Now it doesn't necessarily follow from this that Mill is committed to a highly progressive income tax. He tells us in the Autobiography that he and Harriet were agnostic on the question of just how, institutionally, this state of income equality would be achieved. But what this passage does show is that Mill was at one with liberals like Rawls and Dworkin in regarding the unequal rewards of the marketplace as largely morally arbitrary and unjust. Thus, if a progressive income tax does turn out to be one effective policy, amongst others, for reducing such inequality, Mill would seem logically committed to it.

In short, the resigned attitude to income inequality we see in the Reeves/Collins book is quite at odds with Mill's position, which is a radically egalitarian one.

Was Mill just confused?

Does Mill, then, just contradict himself, saying one thing about income tax in one place and then implying something else in another? Did his views simply change?

The answer, I think, is that Mill is actually addressing two quite different questions in the two texts, so there is no reason to expect that the answers will be the same.

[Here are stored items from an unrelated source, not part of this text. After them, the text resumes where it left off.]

Between those rows, the 1.0×10¹⁷ electrons per cm³ of a net doping of 10¹⁷ have this σ/τ, in the same unit:

```
    0.6213     0.0035     0.0022
    0.0035     0.4331    -0.0036
    0.0022    -0.0036     0.0105
```

Dividing by ne²/mₑ = 0.2818, also in that unit, gives 1/m in 1/mₑ:

```
    2.205     0.012     0.008
    0.012     1.537    -0.013
    0.008    -0.013     0.037
```

Its principal masses are 0.45 along [1 0 0], 0.65 along [0 1 0] and 27 along [−1 0 2]. The conductivity mass of grains side by side is their harmonic mean, 0.794 mₑ. The Fermi level lies 0.173 eV from the edge, inside the gap, where one parabolic band of free electrons would hold 3.09×10¹⁶ per cm³. The density-of-states mass is therefore (1.00×10¹⁷/3.09×10¹⁶)^(2/3) = 2.19 mₑ.

With four different tenths of the k-points left out of the fit, though never the two at the edges, the conductivity mass is 0.7852, 0.7753, 0.7639 and 0.7914. Its largest change, 0.030 mₑ, is taken as the error from the sampling. BoltzTraP2's four fits and sums, for both carriers, took 40 s on 4 CPUs (Intel Xeon).

Hotter carriers reach further from the edge, where a band is no longer a parabola and other valleys begin:

| Carriers | T (K) | Lightest | Middle | Heaviest | Conductivity mass | Density-of-states mass |
| --- | --- | --- | --- | --- | --- | --- |
| holes | 300 | 1.00 | 1.41 | over 30 | 1.75 | 6.00 |
| holes | 600 | 1.34 | 1.63 | over 30 | 2.20 | 5.29 |
| holes | 900 | 1.65 | 1.93 | over 30 | 2.67 | 4.87 |
| electrons | 300 | 0.454 | 0.651 | 27.0 | 0.794 | 2.19 |
| electrons | 600 | 0.750 | 0.820 | 20.5 | 1.15 | 2.36 |
| electrons | 900 | 0.835 | 1.18 | 24.0 | 1.44 | 2.41 |

### The undoped crystal

A band holds carriers as N = 2(m kT/2πħ²)^(3/2) levels at its edge would, with m the density-of-states mass above. Heat then excites nᵢ = √(N_c N_v) exp(−E_g/2kT) of each kind. The gap is 2.964 + 1.652 = 4.616 eV, with the correction from the dielectric-dependent hybrid of r²SCAN, and is kept at its value for atoms at rest. Hybrids differ in how much exact exchange they mix in, and so in the gap. In the calculation of this polymorph's optics, HSE06 widens it by 3.609 − 2.992 = 0.617 eV. That would multiply nᵢ at 300 K by exp((1.652 − 0.617) eV/2kT), which is about 4.9×10⁸, and shows how uncertain nᵢ is.

| T (K) | N_c (per cm³) | N_v (per cm³) | E_g/2kT | nᵢ (per cm³) | Fermi level above the valence top (eV) |
| --- | --- | --- | --- | --- | --- |
| 300 | 8.11×10¹⁹ | 3.69×10²⁰ | 89.28 | 2.92×10⁻¹⁹ | 2.328 |
| 600 | 2.57×10²⁰ | 8.63×10²⁰ | 44.64 | 19.3 | 2.339 |
| 900 | 4.87×10²⁰ | 1.40×10²¹ | 29.76 | 9.84×10⁷ | 2.349 |

### The Hall effect

With one kind of carrier alone, a Hall measurement gives n/r in place of the carriers' density n. With one time between collisions, the factor r is 1 for a single parabolic band, and departs from it where bands are warped or where light and heavy carriers conduct together. The sums were taken on a mesh of 81×63×45. For each carrier, S is the sum of v²(−∂f/∂E) along an axis, in 1/mₑ, and A is that of the slopes times the band's curvature in the plane of two axes, in 1/mₑ². For a field along axis 3, r₃ = A₁₂/(S₁S₂), and likewise for the others. None is given where the carriers would have to move along an axis with a mass over 3, since they would hop. A time that changes with energy would raise r. The fit and these sums took 15 s on 16 CPUs (AMD EPYC).

For holes, axes 1, 2 and 3 lie along [−1 0 0], [0 1 0] and (0.00, 0.00, 1.00).

| T (K) | Per cm³ | S₁ | S₂ | S₃ | A₂₃ | A₁₃ | A₁₂ | r₃ |
| --- | --- | --- | --- | --- | --- | --- | --- | --- |
| 300 | 10¹⁷ | 0.9999 | 0.7111 | 0.002293 | 0.001381 | 0.001807 | 0.6527 | 0.92 |
| 300 | 10¹⁹ | 0.9975 | 0.7112 | 0.002272 | 0.001365 | 0.001775 | 0.6508 | 0.92 |
| 300 | 10²⁰ | 0.9759 | 0.7109 | 0.002102 | 0.001229 | 0.001508 | 0.6317 | 0.91 |
| 600 | 10¹⁷ | 0.7465 | 0.6145 | 0.001405 | 5.425×10⁻⁴ | 4.315×10⁻⁴ | 0.3141 | 0.68 |
| 600 | 10¹⁹ | 0.7453 | 0.6140 | 0.001401 | 5.384×10⁻⁴ | 4.248×10⁻⁴ | 0.3125 | 0.68 |
| 600 | 10²⁰ | 0.7341 | 0.6096 | 0.001363 | 5.023×10⁻⁴ | 3.664×10⁻⁴ | 0.2974 | 0.66 |
| 900 | 10¹⁷ | 0.6060 | 0.5179 | 0.001168 | 2.025×10⁻⁴ | −5.881×10⁻⁵ | 0.1492 | 0.48 |
| 900 | 10¹⁹ | 0.6052 | 0.5175 | 0.001167 | 2.006×10⁻⁴ | −6.171×10⁻⁵ | 0.1482 | 0.47 |
| 900 | 10²⁰ | 0.5985 | 0.5133 | 0.001153 | 1.831×10⁻⁴ | −8.743×10⁻⁵ | 0.1398 | 0.45 |

For electrons, axes 1, 2 and 3 lie along [−1 0 0], [0 1 0] and [−1 0 2].

| T (K) | Per cm³ | S₁ | S₂ | S₃ | A₂₃ | A₁₃ | A₁₂ | r₃ |
| --- | --- | --- | --- | --- | --- | --- | --- | --- |
| 300 | 10¹⁷ | 2.205 | 1.537 | 0.03707 | 0.03209 | 0.01506 | 3.596 | 1.06 |
| 300 | 10¹⁹ | 2.164 | 1.532 | 0.03809 | 0.03282 | 0.01406 | 3.525 | 1.06 |
| 300 | 10²⁰ | 1.852 | 1.492 | 0.04818 | 0.04061 | 0.007946 | 3.022 | 1.09 |
| 600 | 10¹⁷ | 1.220 | 1.333 | 0.04882 | 0.03657 | 4.307×10⁻⁴ | 1.992 | 1.23 |
| 600 | 10¹⁹ | 1.208 | 1.330 | 0.04896 | 0.03662 | 2.554×10⁻⁴ | 1.973 | 1.23 |
| 600 | 10²⁰ | 1.108 | 1.309 | 0.04989 | 0.03682 | −0.001134 | 1.811 | 1.25 |
| 900 | 10¹⁷ | 0.8483 | 1.198 | 0.04180 | 0.02662 | −0.001042 | 1.326 | 1.30 |
| 900 | 10¹⁹ | 0.8434 | 1.196 | 0.04176 | 0.02654 | −0.001078 | 1.317 | 1.31 |
| 900 | 10²⁰ | 0.8012 | 1.183 | 0.04126 | 0.02574 | −0.001361 | 1.244 | 1.31 |

### Limits

A mass's error bar is its largest change when a tenth of the k-points is left out of the fit. That covers the sampling alone, and not the functional or the model. Along (0.00, 0.00, 1.00) the holes' mass is over 3, so their motion that way would be by hopping, and band transport's values along it aren't to be believed. Along [−1 0 2] the electrons' mass is over 3, so their motion that way would be by hopping, and band transport's values along it aren't to be believed. Two of the holes' bands meet within 0.1 eV of the edge. The series rounds such a crossing, which can move the mass by more than its error bar. Spin–orbit coupling is left out of S6, though heavy elements make up much of a band edge in the run that relaxed the cell, so that side's mass is uncertain. No Boltzmann mobility is given. It would need the static permittivity and the elastic constants of this cell from DFT. Whether the crystal can be doped is a question for its defects.

## Thermoelectric transport in Se4Si3Cl4 (S6)

The bands are VASP's, in r²SCAN, with a Hubbard U where the polymorph has one.

The values are those of state S6, which stands for the polymorph. The bands, and any rates of scattering, are those of the calculation of the carriers.

### From the bands alone

The Seebeck coefficient S is the mean entropy that a carrier takes with it, over its charge. It depends on how the time between collisions changes with energy, and not on its size, so with few carriers, all of one kind, the bands nearly settle it. Rigid bands are filled to each doping. Two simple models show how much it hangs on the scattering: one time for all carriers, and a rate in proportion to the density of states, as sound waves give. σ/τ is the conductivity for each second of that one time. A mean S is tr(σS)/tr σ, in which each direction counts by its conductivity, so off-diagonal terms can put it outside the three entries shown. The second model's rate can turn the sign of S, which is that model's doing and no prediction. Where heat excites about as many carriers as the doping gives, electrons and holes cancel in S, which then hangs on the gap and on the ratio of their times.

The Seebeck coefficient of Se4Si3Cl4 (S6) from its bands alone, for grains side by side. Solid lines give every carrier the same time between collisions, and dotted ones a rate of scattering in proportion to the density of states.

With holes, BoltzTraP2's sums give the following, with S in μV/K:

| T (K) | Net doping per cm³ | Fermi level into the band (eV) | S xx | S yy | S zz | Mean S | Mean S in the second model | σ/τ (S/(m s)) |
| --- | --- | --- | --- | --- | --- | --- | --- | --- |
| 300 | 10¹⁷ | −0.212 | +867 | +889 | +831 | +876 | +853 | 1.61×10¹⁵ |
| 300 | 3×10¹⁷ | −0.184 | +772 | +795 | +736 | +782 | +759 | 4.83×10¹⁵ |
| 300 | 10¹⁸ | −0.153 | +669 | +691 | +632 | +678 | +655 | 1.61×10¹⁶ |
| 300 | 3×10¹⁸ | −0.124 | +574 | +596 | +538 | +583 | +560 | 4.83×10¹⁶ |
| 300 | 10¹⁹ | −0.093 | +470 | +492 | +434 | +479 | +456 | 1.61×10¹⁷ |
| 300 | 3×10¹⁹ | −0.064 | +376 | +398 | +341 | +385 | +362 | 4.81×10¹⁷ |
| 300 | 10²⁰ | −0.031 | +272 | +294 | +240 | +281 | +258 | 1.59×10¹⁸ |
| 300 | 3×10²⁰ | +0.004 | +179 | +200 | +154 | +188 | +164 | 4.60×10¹⁸ |
| 300 | 10²¹ | +0.058 | +91 | +106 | +82 | +98 | +76 | 1.32×10¹⁹ |
| 600 | 10¹⁷ | −0.469 | +931 | +944 | +922 | +937 | +921 | 1.28×10¹⁵ |
| 600 | 3×10¹⁷ | −0.412 | +837 | +849 | +827 | +842 | +826 | 3.84×10¹⁵ |
| 600 | 10¹⁸ | −0.349 | +733 | +745 | +723 | +738 | +723 | 1.28×10¹⁶ |
| 600 | 3×10¹⁸ | −0.293 | +638 | +651 | +629 | +644 | +628 | 3.84×10¹⁶ |
| 600 | 10¹⁹ | −0.230 | +534 | +547 | +525 | +540 | +524 | 1.28×10¹⁷ |
| 600 | 3×10¹⁹ | −0.173 | +440 | +452 | +431 | +445 | +430 | 3.82×10¹⁷ |
| 600 | 10²⁰ | −0.109 | +336 | +348 | +329 | +342 | +326 | 1.26×10¹⁸ |
| 600 | 3×10²⁰ | −0.047 | +243 | +253 | +238 | +248 | +233 | 3.69×10¹⁸ |
| 600 | 10²¹ | +0.034 | +143 | +149 | +149 | +146 | +137 | 1.13×10¹⁹ |
| 900 | 10¹⁷ | −0.740 | +962 | +965 | +983 | +963 | +954 | 1.06×10¹⁵ |
| 900 | 3×10¹⁷ | −0.655 | +867 | +870 | +888 | +869 | +860 | 3.17×10¹⁵ |
| 900 | 10¹⁸ | −0.562 | +763 | +767 | +784 | +765 | +756 | 1.06×10¹⁶ |
| 900 | 3×10¹⁸ | −0.477 | +669 | +672 | +690 | +670 | +661 | 3.17×10¹⁶ |
| 900 | 10¹⁹ | −0.383 | +565 | +568 | +586 | +566 | +558 | 1.06×10¹⁷ |
| 900 | 3×10¹⁹ | −0.297 | +470 | +473 | +492 | +472 | +463 | 3.16×10¹⁷ |
| 900 | 10²⁰ | −0.202 | +367 | +369 | +389 | +368 | +359 | 1.05×10¹⁸ |
| 900 | 3×10²⁰ | −0.112 | +272 | +274 | +297 | +273 | +265 | 3.07×10¹⁸ |
| 900 | 10²¹ | −0.001 | +168 | +166 | +204 | +167 | +162 | 9.47×10¹⁸ |

With four different tenths of the k-points left out of the fit, the mean S at 300 K and 10¹⁹ holes per cm³ is +479.6, +478.8, +479.5 and +479.1.

With electrons, BoltzTraP2's sums give the following, with S in μV/K:

| T (K) | Net doping per cm³ | Fermi level into the band (eV) | S xx | S yy | S zz | Mean S | Mean S in the second model | σ/τ (S/(m s)) |
| --- | --- | --- | --- | --- | --- | --- | --- | --- |
| 300 | 10¹⁷ | −0.173 | −743 | −789 | −900 | −763 | −706 | 3.55×10¹⁵ |
| 300 | 3×10¹⁷ | −0.145 | −648 | −695 | −805 | −669 | −611 | 1.06×10¹⁶ |
| 300 | 10¹⁸ | −0.114 | −544 | −591 | −702 | −565 | −508 | 3.55×10¹⁶ |
| 300 | 3×10¹⁸ | −0.085 | −450 | −497 | −607 | −471 | −413 | 1.06×10¹⁷ |
| 300 | 10¹⁹ | −0.053 | −347 | −394 | −502 | −368 | −310 | 3.51×10¹⁷ |
| 300 | 3×10¹⁹ | −0.022 | −255 | −302 | −405 | −277 | −218 | 1.03×10¹⁸ |
| 300 | 10²⁰ | +0.016 | −160 | −209 | −289 | −184 | −122 | 3.18×10¹⁸ |
| 300 | 3×10²⁰ | +0.062 | −82 | −136 | −162 | −111 | −52 | 8.13×10¹⁸ |
| 300 | 10²¹ | +0.138 | −3 | −65 | −19 | −43 | −36 | 1.77×10¹⁹ |
| 600 | 10¹⁷ | −0.406 | −823 | −883 | −888 | −855 | −802 | 2.44×10¹⁵ |
| 600 | 3×10¹⁷ | −0.349 | −728 | −788 | −793 | −760 | −707 | 7.33×10¹⁵ |
| 600 | 10¹⁸ | −0.287 | −625 | −684 | −689 | −657 | −604 | 2.44×10¹⁶ |
| 600 | 3×10¹⁸ | −0.230 | −530 | −590 | −595 | −562 | −509 | 7.32×10¹⁶ |
| 600 | 10¹⁹ | −0.167 | −427 | −486 | −491 | −459 | −406 | 2.43×10¹⁷ |
| 600 | 3×10¹⁹ | −0.109 | −333 | −392 | −395 | −365 | −313 | 7.21×10¹⁷ |
| 600 | 10²⁰ | −0.043 | −231 | −291 | −287 | −264 | −214 | 2.32×10¹⁸ |
| 600 | 3×10²⁰ | +0.026 | −143 | −201 | −183 | −177 | −134 | 6.33×10¹⁸ |
| 600 | 10²¹ | +0.128 | −69 | −109 | −64 | −94 | −78 | 1.65×10¹⁹ |
| 900 | 10¹⁷ | −0.659 | −877 | −923 | −902 | −904 | −863 | 1.96×10¹⁵ |
| 900 | 3×10¹⁷ | −0.573 | −782 | −829 | −807 | −809 | −768 | 5.88×10¹⁵ |
| 900 | 10¹⁸ | −0.480 | −679 | −725 | −703 | −706 | −664 | 1.96×10¹⁶ |
| 900 | 3×10¹⁸ | −0.395 | −584 | −630 | −608 | −611 | −570 | 5.88×10¹⁶ |
| 900 | 10¹⁹ | −0.301 | −480 | −527 | −504 | −507 | −466 | 1.95×10¹⁷ |
| 900 | 3×10¹⁹ | −0.215 | −386 | −432 | −409 | −413 | −373 | 5.83×10¹⁷ |
| 900 | 10²⁰ | −0.118 | −285 | −329 | −304 | −311 | −272 | 1.90×10¹⁸ |
| 900 | 3×10²⁰ | −0.022 | −196 | −236 | −206 | −220 | −186 | 5.40×10¹⁸ |
| 900 | 10²¹ | +0.108 | −117 | −136 | −96 | −129 | −108 | 1.55×10¹⁹ |

With four different tenths of the k-points left out of the fit, the mean S at 300 K and 10¹⁹ electrons per cm³ is −367.9, −365.1, −362.3 and −367.5.

### Limits

The error bar on a Seebeck coefficient from the bands alone is its largest change when a tenth of the k-points is left out of the fit. That covers the sampling alone, and not the functional or the model. Along (0.00, 0.00, 1.00) the holes' mass is over 3, so their motion that way would be by hopping, and band transport's values along it aren't to be believed. Along [−1 0 2] the electrons' mass is over 3, so their motion that way would be by hopping, and band transport's values along it aren't to be believed. Two of the holes' bands meet within 0.1 eV of the edge. The series rounds such a crossing, which can move the mass by more than its error bar. Spin–orbit coupling is left out of S6, though heavy elements make up much of a band edge in the run that relaxed the cell, so that side's mass is uncertain. No power factor is given. It would need the static permittivity and the elastic constants of this cell from DFT. The bands are taken as rigid, and as they are at 0 K. Whether the crystal can be doped so far, or survives these temperatures, isn't decided here.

In the Principles of Political Economy, Mill is, I suggest, tackling the problem of what has come to be called 'tax justice'. The problem of tax justice is as follows: Assume the government has a legitimate need for a certain amount of revenue (e.g., to build roads). What is the fairest way for it to raise this revenue from private incomes? Note that in posing this question, there is one huge implicit assumption: the justice of the background distribution of income and wealth is taken as given. The issue at stake is not how to use tax to achieve distributive justice; but to determine what tax is fair given a background of just distribution but a need for public revenue. It is in answering this question, I think, that Mill comes out in favour of a version of a flat-rate income tax.

In the Autobiography, by contrast, Mill is explicitly addressing the issue of social or distributive justice. He comes out clearly and, indeed, enthusiastically, in favour of a radically egalitarian distribution of income as just in principle. If we now ask how we are ever likely to approximate that distribution, then we are surely going to have look to progressive income taxation.


Mill's work actually offers less support than one might think for the Reeves/Collins position on income tax. This is for the simple reason that he viewed income inequality as largely morally arbitrary and unjust and favoured, as a matter of principle, a radically egalitarian income distribution.

1 comment:

Chris Brooke said...

Good point about Mill. I think it's in material added to the second edition of the Political Economy that this strand of argument begins to appear in his writing. He's always seemed to me to be quite close to the Ricardian socialists on this kind of thing. (But it's a long time since I looked at any of this.)

To your list of liberal philosophers who support progressive taxation, we can add Adam Smith, who wrote that, ‘It is not very unreasonable that the rich should contribute to the public expense, not only in proportion to their revenue, but something more than in that proportion’.